There is very limited access for children who have parents in prison – with “screened” visits and six-minute a day phone calls – and many feel stigmatised by having a jailed parent, the conference heard.
*The event was led by Dr Fiona Donson and Dr Aisling Parkes from UCC School of Law, co-hosted by the Irish Penal Reform Trust and the Children's Rights Alliance (CRA) and funded by the Irish Research Council.
Saoirse Brady, legal policy officer with the CRA, said it was not even known how many children there were with a parent in prison. "They really are unseen and unheard in this country. We need to gather data."
Tim Haines, a family support manager with Families Outside, a charity supporting families of prisoners in the United Kingdom, told the conference of an incident from his past career as a teacher.
He said a boy aged about eight, who had been well-behaved, began behaving badly and became disruptive.

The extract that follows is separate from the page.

{"formula": "Si", "case": "complex of oxygen in an interstitial position and a selenium substitutional, net magnetization 0 μB (q = +2), 1 μB (q = +1)", "xc": "r2SCAN", "remark": "this method missed its lab check", "transition level above valence band (+2/+1) [eV]": 0.27, "transition level below conduction band (+2/+1) [eV]": 0.51}
{"formula": "BuNH2 adsorbed on amorphous HfO2 with 6.7 OH per nm²", "case": "molecularly adsorbed at 0.84 per nm²", "xc": "HSE06-D3//r2SCAN+rVV10", "remark": "not checked against measurements; one small patch, and a learned potential made the glass", "adsorption energy (negative if bound) [eV]": -1.57}
{"formula": "α-Al2O3", "case": "nickel incorporated on the aluminum sublattice, defect charge of +1", "xc": "r2SCAN", "remark": "such values missed their lab check, which had only other elements", "initial-state Al 2p binding-energy shift from the perfect crystal (one atom 2.6 Å from the defect's centre) [eV]": 0.58, "initial-state Al 2p binding-energy shift from the perfect crystal (mean over 3 atoms 2.8 Å from the defect's centre) [eV]": 0.40, "initial-state Al 2p binding-energy shift from the perfect crystal (mean over 2 atoms 3.3 Å from the defect's centre) [eV]": 0.36, "initial-state Al 2p binding-energy shift from the perfect crystal (one atom 3.5 Å from the defect's centre) [eV]": 0.45}
{"formula": "the gas-phase reaction Ir(iPr-amd)(cod) + H2 → IrH(cod) + HiPr-amd", "case": "cod: 1,5-cyclooctadiene, iPr-amd: N,N'-diisopropylacetamidinato", "xc": "ωB97M(2)//PBE0-D3(BJ)", "remark": "not checked against measurements", "reaction enthalpy at 298 K [kJ/mol]": 188.8}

When he asked the school principal about the boy, he was told his brother, to whom the boy was close, was in prison.
First thought
Mr Haines said his first thought was to wonder what the brother had done, to think about the brother and not the child. He decided not to bring it up with the boy “in case I made the situation worse in some way”, and just to “monitor” him.
“Looking back I got it wrong. I got it right for me in a selfish way, but my first thought should have been ‘how is the boy doing?’ This was his story, not his brother’s.
“He’s eight years old and his brother is in prison. But no one asks him how he is doing even though he misses him every day, and he just can’t cope with the secret anymore and the changes in his life. Things really aren’t fine.”
Families Outside engages with schools and teachers on how to support children with family members in prison, including taking teachers to prisons to experience what it is like to be searched, screened and monitored, as children are during visits. This, he said, helps people “to see it from their point of view”.
Child-friendly
Fergal Black, director of care and rehabilitation with the Irish Prison Service, said moves were under way to make prison visits in Ireland more child-friendly.
He said screened visits – where prisoner and visitors are separated by a glass screen – were necessary in some cases to prevent drugs being smuggled in. However, in all but Mountjoy and Castlerea prisons open areas were available for family visits.
*Article amended on September 7th at 4.42.